> [What is being asked] "molybdenum" appears in how many lines of the entries? State only the number.

> [Exercise data]
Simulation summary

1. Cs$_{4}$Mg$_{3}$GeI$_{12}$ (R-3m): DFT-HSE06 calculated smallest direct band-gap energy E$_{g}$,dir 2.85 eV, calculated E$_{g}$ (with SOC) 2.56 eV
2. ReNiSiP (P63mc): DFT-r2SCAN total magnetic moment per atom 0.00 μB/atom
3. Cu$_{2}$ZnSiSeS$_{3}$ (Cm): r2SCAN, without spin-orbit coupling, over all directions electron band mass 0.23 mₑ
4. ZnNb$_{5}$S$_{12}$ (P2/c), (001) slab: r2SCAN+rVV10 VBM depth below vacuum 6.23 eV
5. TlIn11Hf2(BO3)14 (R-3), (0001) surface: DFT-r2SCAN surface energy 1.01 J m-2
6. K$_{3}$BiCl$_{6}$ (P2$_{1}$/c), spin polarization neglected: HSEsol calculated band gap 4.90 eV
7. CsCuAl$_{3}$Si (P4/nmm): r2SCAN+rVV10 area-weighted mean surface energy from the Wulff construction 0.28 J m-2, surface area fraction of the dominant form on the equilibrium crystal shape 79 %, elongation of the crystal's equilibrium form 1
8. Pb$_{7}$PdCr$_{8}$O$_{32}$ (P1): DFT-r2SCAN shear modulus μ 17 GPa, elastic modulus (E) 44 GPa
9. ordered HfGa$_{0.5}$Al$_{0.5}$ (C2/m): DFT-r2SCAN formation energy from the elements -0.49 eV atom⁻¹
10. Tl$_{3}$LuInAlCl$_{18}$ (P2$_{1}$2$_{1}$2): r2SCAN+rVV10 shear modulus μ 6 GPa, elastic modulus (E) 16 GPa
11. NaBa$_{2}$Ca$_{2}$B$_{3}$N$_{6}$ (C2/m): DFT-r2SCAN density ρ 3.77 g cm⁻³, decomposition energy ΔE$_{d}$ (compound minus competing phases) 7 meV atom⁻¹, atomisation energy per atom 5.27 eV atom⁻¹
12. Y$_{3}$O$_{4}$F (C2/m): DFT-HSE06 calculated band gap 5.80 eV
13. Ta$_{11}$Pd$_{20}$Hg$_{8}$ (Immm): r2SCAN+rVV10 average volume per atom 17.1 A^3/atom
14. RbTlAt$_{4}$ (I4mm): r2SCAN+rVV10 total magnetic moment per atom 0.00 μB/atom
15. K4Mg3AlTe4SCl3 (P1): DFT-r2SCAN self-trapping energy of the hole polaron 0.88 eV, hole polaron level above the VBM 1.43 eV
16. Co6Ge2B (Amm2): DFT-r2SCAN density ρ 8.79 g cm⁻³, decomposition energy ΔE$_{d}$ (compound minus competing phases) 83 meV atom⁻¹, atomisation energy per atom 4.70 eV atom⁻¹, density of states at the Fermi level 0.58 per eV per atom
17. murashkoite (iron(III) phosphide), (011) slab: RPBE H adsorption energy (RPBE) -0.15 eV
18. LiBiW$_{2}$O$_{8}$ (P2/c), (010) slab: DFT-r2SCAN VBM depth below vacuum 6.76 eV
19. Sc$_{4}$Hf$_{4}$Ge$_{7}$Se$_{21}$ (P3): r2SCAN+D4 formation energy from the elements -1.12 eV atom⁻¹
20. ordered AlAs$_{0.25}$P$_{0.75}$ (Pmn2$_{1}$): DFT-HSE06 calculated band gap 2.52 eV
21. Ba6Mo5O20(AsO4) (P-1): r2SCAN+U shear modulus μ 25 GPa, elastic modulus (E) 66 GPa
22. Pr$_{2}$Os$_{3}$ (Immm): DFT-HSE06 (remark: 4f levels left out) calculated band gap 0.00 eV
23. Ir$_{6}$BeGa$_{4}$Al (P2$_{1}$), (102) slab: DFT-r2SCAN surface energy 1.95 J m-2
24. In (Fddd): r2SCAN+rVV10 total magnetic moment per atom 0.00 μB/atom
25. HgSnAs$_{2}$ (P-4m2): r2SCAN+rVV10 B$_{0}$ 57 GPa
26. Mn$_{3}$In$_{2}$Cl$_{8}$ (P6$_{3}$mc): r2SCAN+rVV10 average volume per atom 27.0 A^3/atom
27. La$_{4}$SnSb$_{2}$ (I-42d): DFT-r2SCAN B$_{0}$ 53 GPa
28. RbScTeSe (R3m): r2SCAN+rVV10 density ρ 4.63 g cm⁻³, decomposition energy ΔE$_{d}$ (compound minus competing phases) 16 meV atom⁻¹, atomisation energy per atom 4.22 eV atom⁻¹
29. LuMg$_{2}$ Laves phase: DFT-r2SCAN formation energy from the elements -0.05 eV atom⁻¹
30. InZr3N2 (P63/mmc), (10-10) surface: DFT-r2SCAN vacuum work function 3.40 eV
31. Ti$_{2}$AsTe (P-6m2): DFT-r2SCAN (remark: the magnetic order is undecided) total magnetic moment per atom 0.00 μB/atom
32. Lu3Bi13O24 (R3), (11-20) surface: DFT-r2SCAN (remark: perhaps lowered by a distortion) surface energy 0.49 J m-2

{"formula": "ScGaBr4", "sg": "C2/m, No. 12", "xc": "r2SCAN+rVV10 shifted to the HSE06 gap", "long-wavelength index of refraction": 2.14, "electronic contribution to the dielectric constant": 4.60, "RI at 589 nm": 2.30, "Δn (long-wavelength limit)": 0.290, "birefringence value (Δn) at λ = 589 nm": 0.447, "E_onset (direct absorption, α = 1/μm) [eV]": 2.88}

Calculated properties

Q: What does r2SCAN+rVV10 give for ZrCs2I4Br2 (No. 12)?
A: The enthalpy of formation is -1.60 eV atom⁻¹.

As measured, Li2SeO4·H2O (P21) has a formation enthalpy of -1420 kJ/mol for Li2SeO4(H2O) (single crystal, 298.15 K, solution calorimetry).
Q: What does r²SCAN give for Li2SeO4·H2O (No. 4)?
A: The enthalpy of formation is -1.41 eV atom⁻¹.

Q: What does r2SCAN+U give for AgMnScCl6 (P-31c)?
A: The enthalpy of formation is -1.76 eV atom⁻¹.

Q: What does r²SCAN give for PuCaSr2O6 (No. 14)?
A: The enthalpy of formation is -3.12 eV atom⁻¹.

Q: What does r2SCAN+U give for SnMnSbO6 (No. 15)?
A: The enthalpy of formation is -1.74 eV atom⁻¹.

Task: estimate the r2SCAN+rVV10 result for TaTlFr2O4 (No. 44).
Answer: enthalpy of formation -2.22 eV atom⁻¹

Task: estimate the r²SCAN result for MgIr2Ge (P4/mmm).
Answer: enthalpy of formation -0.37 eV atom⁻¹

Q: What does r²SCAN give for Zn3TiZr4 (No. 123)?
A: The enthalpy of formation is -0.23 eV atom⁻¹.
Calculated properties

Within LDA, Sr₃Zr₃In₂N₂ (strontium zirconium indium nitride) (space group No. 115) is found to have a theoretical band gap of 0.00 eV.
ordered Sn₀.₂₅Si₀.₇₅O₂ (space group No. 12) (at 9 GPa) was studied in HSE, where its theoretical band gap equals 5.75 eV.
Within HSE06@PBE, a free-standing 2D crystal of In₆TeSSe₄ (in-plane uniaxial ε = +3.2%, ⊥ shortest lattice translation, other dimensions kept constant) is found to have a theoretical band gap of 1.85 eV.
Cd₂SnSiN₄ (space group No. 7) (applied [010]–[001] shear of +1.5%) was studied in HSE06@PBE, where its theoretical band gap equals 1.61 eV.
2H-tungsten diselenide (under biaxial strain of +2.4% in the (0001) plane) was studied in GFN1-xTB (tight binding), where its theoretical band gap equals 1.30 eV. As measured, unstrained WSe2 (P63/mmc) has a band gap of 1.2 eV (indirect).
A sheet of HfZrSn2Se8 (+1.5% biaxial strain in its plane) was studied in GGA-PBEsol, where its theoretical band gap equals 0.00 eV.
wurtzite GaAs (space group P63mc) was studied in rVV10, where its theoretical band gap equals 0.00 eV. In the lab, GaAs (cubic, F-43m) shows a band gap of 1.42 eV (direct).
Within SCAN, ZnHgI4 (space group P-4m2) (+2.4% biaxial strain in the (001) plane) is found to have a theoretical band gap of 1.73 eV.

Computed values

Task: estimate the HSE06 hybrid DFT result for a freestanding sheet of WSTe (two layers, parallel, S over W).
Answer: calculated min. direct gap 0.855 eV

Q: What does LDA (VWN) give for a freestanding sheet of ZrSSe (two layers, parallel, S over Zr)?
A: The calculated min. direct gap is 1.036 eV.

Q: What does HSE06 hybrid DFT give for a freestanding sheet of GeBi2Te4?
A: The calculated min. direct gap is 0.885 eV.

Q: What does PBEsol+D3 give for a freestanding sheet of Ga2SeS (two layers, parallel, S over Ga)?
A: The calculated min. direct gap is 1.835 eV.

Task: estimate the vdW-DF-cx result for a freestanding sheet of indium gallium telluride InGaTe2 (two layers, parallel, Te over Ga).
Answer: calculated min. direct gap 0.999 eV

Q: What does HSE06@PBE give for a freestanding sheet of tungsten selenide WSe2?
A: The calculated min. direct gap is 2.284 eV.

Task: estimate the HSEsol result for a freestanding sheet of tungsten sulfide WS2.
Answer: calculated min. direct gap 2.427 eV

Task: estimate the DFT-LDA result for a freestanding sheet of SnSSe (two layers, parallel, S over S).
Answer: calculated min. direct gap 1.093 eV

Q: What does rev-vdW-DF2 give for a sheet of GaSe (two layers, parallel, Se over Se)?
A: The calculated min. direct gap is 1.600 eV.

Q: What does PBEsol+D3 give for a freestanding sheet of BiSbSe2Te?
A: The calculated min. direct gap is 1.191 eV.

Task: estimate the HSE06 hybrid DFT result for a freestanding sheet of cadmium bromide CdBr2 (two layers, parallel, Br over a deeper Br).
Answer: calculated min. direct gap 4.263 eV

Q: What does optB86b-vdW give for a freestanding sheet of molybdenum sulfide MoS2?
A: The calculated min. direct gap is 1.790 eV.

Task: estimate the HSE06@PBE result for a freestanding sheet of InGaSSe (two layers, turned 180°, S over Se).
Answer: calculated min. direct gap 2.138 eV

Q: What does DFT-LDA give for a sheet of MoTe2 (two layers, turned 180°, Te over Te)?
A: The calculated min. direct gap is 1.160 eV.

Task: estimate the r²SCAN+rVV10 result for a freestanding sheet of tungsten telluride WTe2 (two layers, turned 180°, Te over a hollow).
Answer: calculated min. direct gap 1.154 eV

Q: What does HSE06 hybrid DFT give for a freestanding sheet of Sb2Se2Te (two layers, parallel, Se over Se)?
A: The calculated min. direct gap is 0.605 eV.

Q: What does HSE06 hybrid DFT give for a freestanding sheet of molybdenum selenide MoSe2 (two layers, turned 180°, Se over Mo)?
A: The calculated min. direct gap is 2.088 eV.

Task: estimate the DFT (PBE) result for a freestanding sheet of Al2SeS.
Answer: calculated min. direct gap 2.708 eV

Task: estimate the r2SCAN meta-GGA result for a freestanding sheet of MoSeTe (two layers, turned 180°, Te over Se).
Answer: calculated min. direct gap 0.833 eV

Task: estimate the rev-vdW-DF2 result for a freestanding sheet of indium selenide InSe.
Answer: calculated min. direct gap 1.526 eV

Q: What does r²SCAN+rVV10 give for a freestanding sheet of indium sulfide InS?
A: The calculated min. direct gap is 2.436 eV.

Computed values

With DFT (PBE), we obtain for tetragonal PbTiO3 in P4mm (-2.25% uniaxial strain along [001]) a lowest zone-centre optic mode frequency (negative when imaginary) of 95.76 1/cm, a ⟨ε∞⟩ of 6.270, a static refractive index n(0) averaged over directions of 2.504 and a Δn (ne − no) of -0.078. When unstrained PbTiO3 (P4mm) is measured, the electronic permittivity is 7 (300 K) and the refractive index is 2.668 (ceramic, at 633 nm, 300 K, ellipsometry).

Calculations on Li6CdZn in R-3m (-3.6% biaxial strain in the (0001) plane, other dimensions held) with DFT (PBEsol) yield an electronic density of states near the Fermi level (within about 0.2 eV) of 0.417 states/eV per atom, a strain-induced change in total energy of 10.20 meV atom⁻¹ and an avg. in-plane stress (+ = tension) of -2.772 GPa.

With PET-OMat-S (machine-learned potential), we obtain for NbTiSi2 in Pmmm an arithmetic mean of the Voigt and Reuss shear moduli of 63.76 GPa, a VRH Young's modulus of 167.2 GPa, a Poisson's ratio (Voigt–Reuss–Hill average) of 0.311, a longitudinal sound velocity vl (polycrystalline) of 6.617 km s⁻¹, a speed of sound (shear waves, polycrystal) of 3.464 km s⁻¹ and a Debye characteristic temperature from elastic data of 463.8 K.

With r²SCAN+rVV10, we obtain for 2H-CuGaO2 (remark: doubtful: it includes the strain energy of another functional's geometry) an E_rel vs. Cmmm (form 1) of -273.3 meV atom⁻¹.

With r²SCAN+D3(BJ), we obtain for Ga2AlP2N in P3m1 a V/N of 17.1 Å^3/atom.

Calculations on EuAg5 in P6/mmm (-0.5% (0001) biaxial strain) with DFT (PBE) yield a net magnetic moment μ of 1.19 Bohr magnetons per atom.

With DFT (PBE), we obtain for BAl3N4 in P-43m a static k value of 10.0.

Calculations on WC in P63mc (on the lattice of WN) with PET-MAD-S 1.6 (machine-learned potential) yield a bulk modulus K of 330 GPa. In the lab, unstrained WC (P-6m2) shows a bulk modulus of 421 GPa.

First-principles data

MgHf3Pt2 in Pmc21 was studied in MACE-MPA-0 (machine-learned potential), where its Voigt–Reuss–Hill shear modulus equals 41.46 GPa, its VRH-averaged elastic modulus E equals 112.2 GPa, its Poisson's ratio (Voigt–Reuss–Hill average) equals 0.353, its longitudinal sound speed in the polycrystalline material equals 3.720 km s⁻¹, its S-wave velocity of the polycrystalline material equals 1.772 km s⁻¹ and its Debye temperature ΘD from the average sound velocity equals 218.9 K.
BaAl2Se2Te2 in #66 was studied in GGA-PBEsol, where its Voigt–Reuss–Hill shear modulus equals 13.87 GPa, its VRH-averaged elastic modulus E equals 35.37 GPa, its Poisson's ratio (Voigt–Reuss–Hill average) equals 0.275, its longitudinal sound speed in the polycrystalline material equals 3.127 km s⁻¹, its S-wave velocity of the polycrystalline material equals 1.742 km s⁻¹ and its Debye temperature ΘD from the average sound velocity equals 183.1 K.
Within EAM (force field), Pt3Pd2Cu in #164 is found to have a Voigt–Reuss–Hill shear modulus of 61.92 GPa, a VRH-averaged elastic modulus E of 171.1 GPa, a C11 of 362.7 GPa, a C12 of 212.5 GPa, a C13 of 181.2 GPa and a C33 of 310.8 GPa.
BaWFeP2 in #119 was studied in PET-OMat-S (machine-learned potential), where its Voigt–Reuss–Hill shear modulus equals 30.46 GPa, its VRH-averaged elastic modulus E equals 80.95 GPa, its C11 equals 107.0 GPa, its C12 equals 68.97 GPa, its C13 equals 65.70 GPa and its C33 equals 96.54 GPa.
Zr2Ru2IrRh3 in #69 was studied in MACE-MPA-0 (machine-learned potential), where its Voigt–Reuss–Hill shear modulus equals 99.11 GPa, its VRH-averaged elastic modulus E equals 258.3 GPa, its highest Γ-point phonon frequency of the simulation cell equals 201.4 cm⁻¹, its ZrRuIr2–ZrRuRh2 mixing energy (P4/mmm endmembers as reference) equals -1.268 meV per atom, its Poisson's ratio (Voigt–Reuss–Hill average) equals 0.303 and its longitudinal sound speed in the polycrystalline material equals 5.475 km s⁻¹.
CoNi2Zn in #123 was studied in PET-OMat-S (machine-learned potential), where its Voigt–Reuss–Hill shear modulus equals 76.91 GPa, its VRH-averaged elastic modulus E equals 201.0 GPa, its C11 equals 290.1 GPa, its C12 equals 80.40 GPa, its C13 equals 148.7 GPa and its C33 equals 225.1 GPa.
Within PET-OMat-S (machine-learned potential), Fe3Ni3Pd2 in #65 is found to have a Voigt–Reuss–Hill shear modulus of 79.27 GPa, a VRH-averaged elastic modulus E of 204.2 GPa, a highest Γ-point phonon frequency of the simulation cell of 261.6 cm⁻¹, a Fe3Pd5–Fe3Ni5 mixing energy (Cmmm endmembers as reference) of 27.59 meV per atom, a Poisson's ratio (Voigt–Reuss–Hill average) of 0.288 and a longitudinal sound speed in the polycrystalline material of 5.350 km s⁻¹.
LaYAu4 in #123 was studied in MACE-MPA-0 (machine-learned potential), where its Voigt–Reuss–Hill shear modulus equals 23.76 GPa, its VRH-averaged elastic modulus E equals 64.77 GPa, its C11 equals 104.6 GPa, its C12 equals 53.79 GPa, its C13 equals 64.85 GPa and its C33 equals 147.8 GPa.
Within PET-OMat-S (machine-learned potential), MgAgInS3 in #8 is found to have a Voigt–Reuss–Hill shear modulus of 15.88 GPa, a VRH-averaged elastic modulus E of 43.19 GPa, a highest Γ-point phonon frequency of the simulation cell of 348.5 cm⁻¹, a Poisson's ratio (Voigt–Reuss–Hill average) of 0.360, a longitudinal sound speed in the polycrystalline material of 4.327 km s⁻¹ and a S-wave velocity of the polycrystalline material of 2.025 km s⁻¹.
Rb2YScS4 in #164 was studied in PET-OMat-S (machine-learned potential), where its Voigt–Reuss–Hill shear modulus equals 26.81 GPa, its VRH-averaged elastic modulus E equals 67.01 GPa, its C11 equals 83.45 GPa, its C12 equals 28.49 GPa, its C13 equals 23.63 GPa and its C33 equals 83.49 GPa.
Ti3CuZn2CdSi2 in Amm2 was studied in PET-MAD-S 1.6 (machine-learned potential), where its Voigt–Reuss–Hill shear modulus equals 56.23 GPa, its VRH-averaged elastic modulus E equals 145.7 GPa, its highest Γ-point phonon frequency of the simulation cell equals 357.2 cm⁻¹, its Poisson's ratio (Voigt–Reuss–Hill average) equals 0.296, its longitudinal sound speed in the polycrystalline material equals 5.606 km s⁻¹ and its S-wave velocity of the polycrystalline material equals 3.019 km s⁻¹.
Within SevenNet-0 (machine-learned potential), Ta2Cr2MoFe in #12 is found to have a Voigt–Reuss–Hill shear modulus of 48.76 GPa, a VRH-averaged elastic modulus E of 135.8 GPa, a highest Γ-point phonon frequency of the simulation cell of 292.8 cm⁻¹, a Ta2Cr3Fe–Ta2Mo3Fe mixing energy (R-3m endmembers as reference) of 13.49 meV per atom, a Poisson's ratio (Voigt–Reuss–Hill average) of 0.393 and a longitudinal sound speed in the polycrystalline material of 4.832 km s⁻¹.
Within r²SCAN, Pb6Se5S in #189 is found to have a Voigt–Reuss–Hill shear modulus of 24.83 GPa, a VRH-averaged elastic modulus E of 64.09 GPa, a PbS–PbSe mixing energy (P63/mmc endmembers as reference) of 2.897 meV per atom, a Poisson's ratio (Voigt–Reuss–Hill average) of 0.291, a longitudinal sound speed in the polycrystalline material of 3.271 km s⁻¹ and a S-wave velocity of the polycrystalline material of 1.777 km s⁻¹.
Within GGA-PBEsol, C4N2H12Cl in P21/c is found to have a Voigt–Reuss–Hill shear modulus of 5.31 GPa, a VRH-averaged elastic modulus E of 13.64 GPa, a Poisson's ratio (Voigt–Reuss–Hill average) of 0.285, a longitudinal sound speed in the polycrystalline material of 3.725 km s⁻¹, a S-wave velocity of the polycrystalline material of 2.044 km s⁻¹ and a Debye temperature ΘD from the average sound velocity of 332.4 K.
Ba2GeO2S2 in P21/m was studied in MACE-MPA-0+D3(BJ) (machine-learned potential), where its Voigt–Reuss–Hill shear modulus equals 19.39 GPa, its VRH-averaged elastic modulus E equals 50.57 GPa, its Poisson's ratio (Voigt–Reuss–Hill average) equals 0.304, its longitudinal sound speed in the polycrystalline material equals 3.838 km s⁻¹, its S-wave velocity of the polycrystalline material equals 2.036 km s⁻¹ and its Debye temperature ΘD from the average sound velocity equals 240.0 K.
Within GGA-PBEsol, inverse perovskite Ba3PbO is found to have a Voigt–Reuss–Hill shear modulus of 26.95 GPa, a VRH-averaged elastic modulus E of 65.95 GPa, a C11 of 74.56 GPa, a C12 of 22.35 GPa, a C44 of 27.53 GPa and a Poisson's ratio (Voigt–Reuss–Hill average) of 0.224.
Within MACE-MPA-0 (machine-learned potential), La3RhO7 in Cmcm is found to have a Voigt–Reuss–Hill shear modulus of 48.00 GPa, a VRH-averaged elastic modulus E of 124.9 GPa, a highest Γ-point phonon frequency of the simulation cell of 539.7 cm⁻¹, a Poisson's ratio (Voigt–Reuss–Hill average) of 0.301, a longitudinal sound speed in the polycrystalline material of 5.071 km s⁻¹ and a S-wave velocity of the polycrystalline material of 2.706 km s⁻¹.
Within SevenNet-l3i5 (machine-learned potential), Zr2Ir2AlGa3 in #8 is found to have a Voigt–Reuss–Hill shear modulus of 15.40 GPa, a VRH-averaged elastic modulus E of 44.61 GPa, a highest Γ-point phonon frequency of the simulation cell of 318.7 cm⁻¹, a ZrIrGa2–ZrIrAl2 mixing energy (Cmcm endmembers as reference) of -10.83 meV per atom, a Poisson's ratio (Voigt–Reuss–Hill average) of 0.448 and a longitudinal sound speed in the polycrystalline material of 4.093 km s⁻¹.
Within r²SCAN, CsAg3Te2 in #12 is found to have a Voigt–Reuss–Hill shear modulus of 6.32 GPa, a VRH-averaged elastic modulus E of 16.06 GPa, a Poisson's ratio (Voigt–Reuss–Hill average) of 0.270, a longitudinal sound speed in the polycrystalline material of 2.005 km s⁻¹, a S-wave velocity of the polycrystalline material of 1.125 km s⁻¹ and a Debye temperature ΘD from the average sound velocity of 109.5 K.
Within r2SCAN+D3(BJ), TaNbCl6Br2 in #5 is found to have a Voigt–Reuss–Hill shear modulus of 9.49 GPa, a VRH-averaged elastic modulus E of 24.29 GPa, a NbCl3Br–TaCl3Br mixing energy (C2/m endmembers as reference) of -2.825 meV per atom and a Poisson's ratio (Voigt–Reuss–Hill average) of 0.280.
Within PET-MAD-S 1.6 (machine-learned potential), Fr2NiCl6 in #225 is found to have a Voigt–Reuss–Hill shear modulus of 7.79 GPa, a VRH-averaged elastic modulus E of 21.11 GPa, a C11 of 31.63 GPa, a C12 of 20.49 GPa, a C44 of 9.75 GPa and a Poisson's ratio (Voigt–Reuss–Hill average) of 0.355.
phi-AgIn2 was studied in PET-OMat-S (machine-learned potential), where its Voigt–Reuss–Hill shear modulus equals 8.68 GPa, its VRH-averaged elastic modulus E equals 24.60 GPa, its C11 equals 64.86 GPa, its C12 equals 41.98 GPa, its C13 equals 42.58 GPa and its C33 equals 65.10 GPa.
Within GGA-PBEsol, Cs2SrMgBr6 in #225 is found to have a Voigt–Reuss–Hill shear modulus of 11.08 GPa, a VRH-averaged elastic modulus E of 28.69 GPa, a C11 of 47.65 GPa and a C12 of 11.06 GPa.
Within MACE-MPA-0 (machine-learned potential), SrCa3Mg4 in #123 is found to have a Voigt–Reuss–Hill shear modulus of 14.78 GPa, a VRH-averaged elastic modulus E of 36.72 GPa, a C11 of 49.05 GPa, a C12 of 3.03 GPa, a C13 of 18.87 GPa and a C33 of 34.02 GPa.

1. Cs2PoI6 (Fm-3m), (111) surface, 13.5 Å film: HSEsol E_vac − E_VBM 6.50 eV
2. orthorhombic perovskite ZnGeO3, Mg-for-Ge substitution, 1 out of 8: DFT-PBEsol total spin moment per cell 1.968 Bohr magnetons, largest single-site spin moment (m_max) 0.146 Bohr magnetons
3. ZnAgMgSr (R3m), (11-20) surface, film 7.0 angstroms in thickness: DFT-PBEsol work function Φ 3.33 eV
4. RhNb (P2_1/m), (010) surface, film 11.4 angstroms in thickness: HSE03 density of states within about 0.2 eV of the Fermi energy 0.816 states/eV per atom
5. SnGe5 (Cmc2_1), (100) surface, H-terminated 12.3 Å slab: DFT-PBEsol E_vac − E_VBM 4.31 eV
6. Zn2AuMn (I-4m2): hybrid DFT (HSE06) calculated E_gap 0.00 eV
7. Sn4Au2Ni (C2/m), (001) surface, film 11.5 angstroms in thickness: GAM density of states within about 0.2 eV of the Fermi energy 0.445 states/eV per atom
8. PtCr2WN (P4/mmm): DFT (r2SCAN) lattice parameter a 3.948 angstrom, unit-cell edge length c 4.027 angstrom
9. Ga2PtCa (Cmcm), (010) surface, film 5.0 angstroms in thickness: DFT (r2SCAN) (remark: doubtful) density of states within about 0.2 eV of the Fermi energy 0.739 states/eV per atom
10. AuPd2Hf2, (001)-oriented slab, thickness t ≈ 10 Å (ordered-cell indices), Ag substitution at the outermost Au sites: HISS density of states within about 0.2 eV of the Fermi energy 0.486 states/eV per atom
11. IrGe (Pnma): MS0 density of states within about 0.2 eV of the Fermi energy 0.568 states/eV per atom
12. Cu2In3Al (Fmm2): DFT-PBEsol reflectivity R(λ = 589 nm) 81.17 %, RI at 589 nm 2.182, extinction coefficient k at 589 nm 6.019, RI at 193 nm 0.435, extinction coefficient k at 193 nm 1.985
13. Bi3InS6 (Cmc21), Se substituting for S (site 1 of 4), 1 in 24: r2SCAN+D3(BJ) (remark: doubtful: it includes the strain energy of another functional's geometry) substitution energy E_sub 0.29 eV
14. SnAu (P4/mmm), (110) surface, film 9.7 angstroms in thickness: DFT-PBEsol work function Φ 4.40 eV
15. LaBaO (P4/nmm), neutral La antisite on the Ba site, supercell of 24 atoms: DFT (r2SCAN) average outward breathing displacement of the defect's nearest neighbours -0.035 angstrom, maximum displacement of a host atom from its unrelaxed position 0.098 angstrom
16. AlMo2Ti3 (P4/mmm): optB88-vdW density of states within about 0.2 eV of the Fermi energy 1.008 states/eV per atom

> [Exercise answer] 2